- _Work order_:
Your output should be the entries below, from the first line up to and including the line with "missing Se atom", reproduced exactly and with no other lines.

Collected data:
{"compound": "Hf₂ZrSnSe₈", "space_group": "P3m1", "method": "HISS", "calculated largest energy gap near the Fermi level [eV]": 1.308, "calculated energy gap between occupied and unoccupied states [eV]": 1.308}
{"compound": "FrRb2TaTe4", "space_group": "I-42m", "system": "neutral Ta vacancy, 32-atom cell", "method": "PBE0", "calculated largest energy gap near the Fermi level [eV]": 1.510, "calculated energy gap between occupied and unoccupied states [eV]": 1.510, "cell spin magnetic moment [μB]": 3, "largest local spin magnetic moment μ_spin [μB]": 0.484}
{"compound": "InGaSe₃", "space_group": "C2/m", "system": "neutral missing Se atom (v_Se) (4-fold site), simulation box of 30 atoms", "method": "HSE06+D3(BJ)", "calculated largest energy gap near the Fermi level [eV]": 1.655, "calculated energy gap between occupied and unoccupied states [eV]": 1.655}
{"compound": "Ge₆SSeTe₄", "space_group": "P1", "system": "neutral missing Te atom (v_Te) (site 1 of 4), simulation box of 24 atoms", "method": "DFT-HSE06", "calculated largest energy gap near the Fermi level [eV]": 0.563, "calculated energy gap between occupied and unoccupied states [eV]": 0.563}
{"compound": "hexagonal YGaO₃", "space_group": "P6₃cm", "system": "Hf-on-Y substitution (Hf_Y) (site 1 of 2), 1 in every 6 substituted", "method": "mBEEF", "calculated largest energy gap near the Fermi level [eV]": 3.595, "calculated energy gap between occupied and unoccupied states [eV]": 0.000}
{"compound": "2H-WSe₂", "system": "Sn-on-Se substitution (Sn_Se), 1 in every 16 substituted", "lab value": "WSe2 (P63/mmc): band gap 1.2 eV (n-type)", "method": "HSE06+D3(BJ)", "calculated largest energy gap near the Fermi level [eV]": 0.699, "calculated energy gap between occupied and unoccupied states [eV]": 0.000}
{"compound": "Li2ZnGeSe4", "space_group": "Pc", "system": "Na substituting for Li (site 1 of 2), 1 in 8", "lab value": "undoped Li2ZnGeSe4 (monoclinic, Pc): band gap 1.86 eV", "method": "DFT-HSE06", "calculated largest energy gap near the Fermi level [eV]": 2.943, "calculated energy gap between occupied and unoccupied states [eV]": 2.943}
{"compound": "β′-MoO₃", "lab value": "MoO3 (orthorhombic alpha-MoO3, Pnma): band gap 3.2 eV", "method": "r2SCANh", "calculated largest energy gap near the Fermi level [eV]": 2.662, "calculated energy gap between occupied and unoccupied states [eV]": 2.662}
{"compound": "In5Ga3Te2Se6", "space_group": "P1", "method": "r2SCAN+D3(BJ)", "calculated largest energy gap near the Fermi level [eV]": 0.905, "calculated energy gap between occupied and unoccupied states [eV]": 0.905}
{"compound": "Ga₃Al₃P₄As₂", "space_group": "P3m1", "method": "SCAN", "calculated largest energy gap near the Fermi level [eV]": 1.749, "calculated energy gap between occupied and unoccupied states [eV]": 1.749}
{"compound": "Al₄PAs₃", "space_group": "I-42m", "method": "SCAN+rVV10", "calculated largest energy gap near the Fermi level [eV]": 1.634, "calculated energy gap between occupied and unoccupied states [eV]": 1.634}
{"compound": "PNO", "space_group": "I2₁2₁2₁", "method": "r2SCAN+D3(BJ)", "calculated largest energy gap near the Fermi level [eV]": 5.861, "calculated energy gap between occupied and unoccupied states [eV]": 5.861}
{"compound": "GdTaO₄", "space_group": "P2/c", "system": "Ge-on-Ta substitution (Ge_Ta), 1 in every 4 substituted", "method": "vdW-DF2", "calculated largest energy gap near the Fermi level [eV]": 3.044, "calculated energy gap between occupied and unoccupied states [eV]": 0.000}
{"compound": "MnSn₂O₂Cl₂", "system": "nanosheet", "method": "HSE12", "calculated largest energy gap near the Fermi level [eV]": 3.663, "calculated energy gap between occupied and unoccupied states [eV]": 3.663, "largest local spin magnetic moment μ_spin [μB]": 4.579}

- _Result_:
{"compound": "Hf₂ZrSnSe₈", "space_group": "P3m1", "method": "HISS", "calculated largest energy gap near the Fermi level [eV]": 1.308, "calculated energy gap between occupied and unoccupied states [eV]": 1.308}
{"compound": "FrRb2TaTe4", "space_group": "I-42m", "system": "neutral Ta vacancy, 32-atom cell", "method": "PBE0", "calculated largest energy gap near the Fermi level [eV]": 1.510, "calculated energy gap between occupied and unoccupied states [eV]": 1.510, "cell spin magnetic moment [μB]": 3, "largest local spin magnetic moment μ_spin [μB]": 0.484}
{"compound": "InGaSe₃", "space_group": "C2/m", "system": "neutral missing Se atom (v_Se) (4-fold site), simulation box of 30 atoms", "method": "HSE06+D3(BJ)", "calculated largest energy gap near the Fermi level [eV]": 1.655, "calculated energy gap between occupied and unoccupied states [eV]": 1.655}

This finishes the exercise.